Assignment> Could you restate word for word every line of the records below, from the first one to the one holding "DFT results"?

Available records>
Calculated properties

r2SCAN meta-GGA predicts that a (1 0 0) slab of monoclinic Cu5Ge in C2/m, monoclinic (11.4 Å film) has a theoretical band gap of 0.00 eV.

r2SCAN+rVV10 gives a Co atom occupying an Au lattice site in monoclinic AuLaO3 in P2_1/m, monoclinic (1 in 6) (remark: doubtful: it includes the strain energy of another functional's geometry) a substitution energy of -1.77 eV.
DFT results

Crystal, Symmetry, Case, Theory, Result, experiment
SrCu₂Se₂ (strontium copper selenide), Pnma, -, r²SCAN, magnetization M 0.00 μ_B/atom, -
Ac-Cu-In compound Ac₂Cu₂In, P4/mbm, -, r²SCAN, magnetization M 0.00 μ_B/atom, -
Mo3S6Br2, Amm2, -, r²SCAN, r2SCAN electronic dielectric constant 8.04, -
Sc₅TaN₆ (scandium tantalum nitride), C2/m, -, r²SCAN, enthalpy of formation -2.08 eV atom⁻¹, -
ThRuP (thorium ruthenium phosphide), I4₁md, -, r²SCAN, crystal density 10.17 g/cm³; E_hull (compound itself excluded from the hull) 29 meV per atom; cohesive energy 6.35 eV atom⁻¹; total density of states (TDOS) at EF 0.64 per eV per atom, -
Mg-Pd compound MgPd₂, Pnma, -, r²SCAN, volume 15.3 Å3/atom, -
CaPt₃B (calcium platinum boride), Pm3̄m, (100) face, r2SCAN+rVV10, specific surface energy 1.14 J m⁻², -
"HfO2: the (−111) surface of monoclinic HfO2 with 1 Cl, 1 O and 3 H added, structure e997e5", -, -, our DFT code (PBEsol), energy difference ΔE with respect to the starting configuration 0.02 eV, -
CaNiGe, Pnma, -, r²SCAN, calculated band gap Eg 0.00 eV, -
Hg5P2Cl4, P21, -, r2SCAN+rVV10, volume 27.8 Å3/atom, -
ZnSe (zinc selenide), P3̄m1, (0001) face, r2SCAN+rVV10, specific surface energy 0.14 J m⁻², "ZnSe (F-43m): surface energy 0.6 J/m² ((110) face, fracture energy, fracture experiments)"
Na2HfS3, C2/m, -, r²SCAN, crystal density 4.28 g/cm³; E_hull (compound itself excluded from the hull) -182 meV per atom; cohesive energy 4.62 eV atom⁻¹, -
SbO(AsO₄), C2/c, -, r²SCAN, volume 13.4 Å3/atom, SbO(AsO4) (P212121): volume 14.04 Å³/atom (diffraction)
LuFe4Ge2, Pnnm, -, r²SCAN, crystal density 8.82 g/cm³; E_hull (compound itself excluded from the hull) 28 meV per atom; cohesive energy 4.67 eV atom⁻¹; total density of states (TDOS) at EF 0.45 per eV per atom, -
K3AsSe4, R3c, interstitial H, "the study of a defect (r2SCAN+rVV10, against HSE06's band edges)", defect formation energy at mid-gap under the most favorable growth conditions 1.38 eV, -
ZnTe grown at 1000 °C and anion share 0.95 with Li and Al doping concentrations of 10^20.4 and 10^20.2 cm⁻³, -, -, HSE (33% exact exchange) defect and phase energies in mass action, base-10 logarithm of the equilibrium solubility in cm⁻³ 20.61; chemical potential excess over saturation -0.0618 eV, -
Hf-V-Ga compound HfV₂Ga₄, I4/mmm, (110) face, r²SCAN, specific surface energy 1.93 J m⁻², -
Si in Ge(001) under +1.5% strain exposed to I at Δμ_I = −0.34 eV, -, -, VASP (PBE), surface free energy 0.634 J m⁻²; surface stress (mean) -0.547 N/m; separation from the nearest phase boundary 0.13 eV; E_seg -0.0989 eV, -
LuU₂Zr₂C₅ (lutetium uranium zirconium carbide), R3̄m, -, r²SCAN, magnetization M 0.00 μ_B/atom, -
GaGe₁₄VO₃₂, Cm, -, HSE06, calculated band gap Eg 1.89 eV, -
H/Si(111) at +2% strain, -, -, HSE06, χ 3.94 eV, -
LaZrAs (lanthanum zirconium arsenide), I4/mmm, -, r²SCAN, enthalpy of formation -1.13 eV atom⁻¹, -
Dy-Mg-Pd compound DyMgPd, P6̄2m, -, r²SCAN, crystal density 7.59 g/cm³; E_hull (compound itself excluded from the hull) -14 meV per atom; total density of states (TDOS) at EF 0.80 per eV per atom, -
Cu₂TiF₆ (copper titanium fluoride), P3̄1m, -, r2SCAN+rVV10, hole effective mass in the heaviest direction 15.33 m₀; separation ΔE between the top valence band and the next lower band at the hole band edge 0.02 eV; minimum CB to CB+1 separation ΔE_min around the CBM 0.00 eV; minimum splitting between the top two valence bands near the VBM 0.00 eV, -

Solution for this task>
Calculated properties

r2SCAN meta-GGA predicts that a (1 0 0) slab of monoclinic Cu5Ge in C2/m, monoclinic (11.4 Å film) has a theoretical band gap of 0.00 eV.

r2SCAN+rVV10 gives a Co atom occupying an Au lattice site in monoclinic AuLaO3 in P2_1/m, monoclinic (1 in 6) (remark: doubtful: it includes the strain energy of another functional's geometry) a substitution energy of -1.77 eV.
DFT results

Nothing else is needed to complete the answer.